The Suffolk County Conservative Party had backed Republican Richard Yastrzemski in his fall bid for Southampton Town supervisor—but for the January special election for an empty seat on the Town Board, they switched camps this week and endorsed his opponent, Democrat Julie Lofstad.
Southampton Town Conservative Party Leader Jeremy Brandt said this week that Ms. Lofstad set herself apart based on her background working for her community. But he also said the party took the unusual step of endorsing a Democrat because of Mr. Yastrzemski’s performance during the latest screening process, and a reevaluation of his track record as the deputy mayor of Southampton Village—specifically, increases to the village budget and the Police Department budgets.
“He screened very poorly. I was shocked at how poorly he did,” Mr. Brandt said this week.
He went on: “Through more research, we realized that Mr. Yastrzemski’s budget as Southampton Village deputy mayor and police commissioner were outrageous. When he took office, it was at $18 million, and their budget today stands at $27 million. The village is 6.8 square miles and had more police overtime than the whole Town of Southampton. That is stunning, if you ask me.”
Although a Democrat endorsed by the Conservative Party is a case of strange political bedfellows, Mr. Brandt predicted that once Ms. Lofstad gains her footing on the Town Board, she will do an excellent job wading through red tape to get things done for the town. “What drew us to Julie is that she is a local lady,” he said. “As a homeowner in Hampton Bays, I do believe that it is very underserved on the town level, and that Julie would definitely help alleviate that.”

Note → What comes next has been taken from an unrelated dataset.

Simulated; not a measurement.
{"material": "amorphous La₀.₈Si₀.₂O₁.₆ on 4H-SiC", "family": "amorphous insulators on GaN and silicon carbide", "design": {"channel": "4H-SiC", "host": "La", "guest": "Si", "share": 0.2, "nitrogen": 0}, "what": "one periodic stack of amorphous La₀.₈Si₀.₂O₁.₆ and 4H-SiC(0001), with two interfaces", "formula": "La28C120H24O68Si127", "method": "Quenched from the melt with the learned potential PET-MAD, and partly relaxed in r²SCAN with the channel's inner planes held. The barriers use this stack's line-up, HSE06 edges for the channel, and dielectric-dependent PBE0 edges for the vibrating glass. The channel is two mirrored halves, whose backs are capped with hydrogen and face each other across a gap.", "check_against_measurements": {"summary": "Barriers for holes were compared with 18 photoemission values from three groups, mostly of simple oxides on GaN. A change of insulator within one group's values was 0.63 eV off, against 1.03 eV for predicting no change, but among the metal oxides alone it was hardly better than predicting no change. Barriers for electrons failed the same check (1.6 eV off, no better than no change), and oxynitrides, the interface's own dipole and the other properties are unchecked.", "properties": {"barrier for holes": {"bar": "missed, with an error in a change of 0.63 eV, where 0.5 was allowed and predicting no change gives 1.03", "least_change_taken_as_resolved": "0.65 eV"}}, "failed": {"barrier for electrons": "an error in a change of 1.63 eV, against a bar of 0.50 and 1.60 for predicting no change"}}, "known_limit": "Against 12 measured cases on GaN and SiC, ten of this method's conduction edges were within about 0.8 eV, as often high as low. MgO's was about 3 eV too low, and that of an oxide of Al and Ti 1.5 eV too high. So a change in the barrier for electrons between insulators was no better than predicting none.", "caveats": ["By our own rule, a cell is partly crystallised if its cations' strongest Bragg peak is over half a perfect crystal's. Glassy ones have 0.15 to 0.4 of it, and some lie between.", "The hybrid's gaps of these glasses can miss those of real films by about 2 eV either way. Silica's is 9.9 eV against a measured 8.9 (Afanas'ev and Stesmans, 2000), and MgO's barriers on GaN are 2.3 eV for holes and 0.1 for electrons, against a measured 1.2 and 2.8 (Supardan and colleagues, 2019)."], "quench_ps": 13.8, "partly_crystallised": false, "strongest_bragg_peak_of_the_cations": 0.305, "barriers_ev": {"electrons": 1.237, "holes": 1.459}, "r2scan_gap_at_one_k_point_ev": 1.177, "largest_force_left_ev_angstrom": 0.707, "structure_from_learned_potential": {"lattice_angstrom": [[9.228,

The special election is to replace Brad Bender, who was forced to resign last month after being arrested on felony charges of distributing oxycodone. The special election has been scheduled for Tuesday, January 26.
This week, Ms. Lofstad said she was pleasantly surprised to receive the endorsement, noting that she did not have it for her run for Town Board in November. She said her ability to look past party lines and fight for what is right on issues is what sets her apart.

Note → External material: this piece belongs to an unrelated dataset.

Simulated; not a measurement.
{"formula": "Y4Rh3Bi8", "space_group": "P-4m2", "property": "plasma frequency and Fermi velocity", "method": {"name": "r²SCAN+rVV10", "program": "The DFT code and BoltzTraP2 26.3.1", "known_error": "In our tests on 28 metals, its plasma frequencies missed the measured ones by 13% in the median and were mostly too high, most of all in the magnets Fe and FeSn, at 1.7 and 2.6 times the measured."}, "notes": ["BoltzTraP2 interpolated the bands from 900 irreducible k-points. The sums over the Fermi surface are at 300 K, without spin–orbit coupling. The plasma frequency is Drude's, unscreened. All electrons are taken to have one mean free path λ, which isn't calculated. Correlations that make electrons heavier are left out.", "These are the figures of the magnetic order that is given, and can change much with that order.", "The remaining notes are on the crystal's structure and ground state.", "The magnetic orders were compared without spin–orbit coupling, which is strong on Rh, and can change which is lowest."], "caution": "The crystal's structure or ground state is in some doubt; see the notes after the results.", "structure": {"cell": {"a": 4.546, "c": 18.744}, "sites": [["Y", "2g", 0, 0.5, 0.1147], ["Y", "2g", 0, 0.5, 0.6115], ["Rh", "1a", 0, 0, 0], ["Rh", "1b", 0.5, 0.5, 0], ["Rh", "1c", 0.5, 0.5, 0.5], ["Bi", "2e", 0, 0, 0.2521], ["Bi", "2f", 0.5, 0.5, 0.2518], ["Bi", "2g", 0, 0.5, 0.4264], ["Bi", "2g", 0, 0.5, 0.9171]], "relaxed_in": "r²SCAN+rVV10", "starting_structure": "a calculated one from the Alexandria database"}, "values": {"plasma_frequency_eV": 4.04, "rms_fermi_velocity_1e5_m_per_s": 5.08, "resistivity_times_mean_free_path_1e-16_ohm_m2": 17.8, "lowest_plasma_frequency_eV": 1.51, "highest_plasma_frequency_eV": 4.83, "resistivity_times_mean_free_path_along_best_axis_1e-16_ohm_m2": 12.7, "resistivity_times_mean_free_path_along_worst_axis_1e-16_ohm_m2": 91.4, "spin_polarisation_of_current_percent": 12}, "ground_state": {"method": "r²SCAN+rVV10", "program": "dft", "energy_above_hull_meV_per_atom": 76, "magnetic_order": "ferromagnetic", "kind_of_order_is_decided_in_this_method": false}, "notes_on_the_results": {"notes": ["The plasma frequency is 4.83 eV in the ab plane and 1.51 along c, with a root mean square of 4.04.", "The resistivity times λ is 12.7 × 10⁻¹⁶ Ω m² in the ab plane and 91.4 along c, with a harmonic mean of 17.8.", "The mean plasma frequency is 3.02 eV for the majority spin and 2.68 eV for the minority spin, which add in squares. In these sums the two spins have 0.29 and 0.33 states per eV and atom, with root-mean-square velocities of 5.56 and 4.62 × 10⁵ m/s. With one relaxation time, the current's spin polarisation is 12%, in favour of the majority spin.", "The remaining notes are on the crystal's structure and ground state.", "The magnetic order is undecided, since the lowest states are too close to rank with confidence. DFT often gives a metal weak moments that the real one lacks, so this one's may not be real."]}, "run_times": {"this_property": ["r²SCAN+rVV10 single point with band energies, 10 runs (15 atoms, 256 k-points, spin-polarised): from 76 s (bands at 30 k-points) to 5.7 min (bands at 320 k-points) on 16 vCPUs (Intel Xeon), summing to 33 min.", "BoltzTraP2, band interpolation and Boltzmann transport, 5 runs (15 atoms, 19 bands): from 5 s (30 irreducible k-points) to 11 s (900 irreducible k-points) on 4 vCPUs (AMD EPYC), summing to 34 s.", "Together these used 8.9 vCPU-hours."]}}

“I feel that when you are from, at least as a political outsider, when you are from a party, you don’t have every single view that every other person in that party has. You have views from other parties, perhaps—most people do,” she said. “Whatever they saw in me, I guess they liked, and I am honored to represent their party well.”
This week, Mr. Yastrzemski said he was surprised about the decision, saying that nothing had changed between his endorsement for supervisor six months ago and last week’s decision not to endorse him for councilman. Mr. Yastrzemski suggested that some members of the Conservative Party’s local committee do not like his hesitancy to outright oppose The Hills at East Quogue development proposal, and said that he feels the party’s decision not to endorse him is part of larger county political issue, though he wouldn’t elaborate.
“I had all of the same qualifications and issues six months ago for supervisor, so whatever concern or issue they had wasn’t enough then,” he said. “I don’t know what changed now for them, if that is their answer—but, whatever.”
According to Mr. Brandt, the party is very happy with its decision, which was finalized on Monday. He called Ms. Lofstad a “breath of fresh air.”
“We are really excited for her and what she can do,” he said. “We are really excited for her, and we think she will do a really good job.”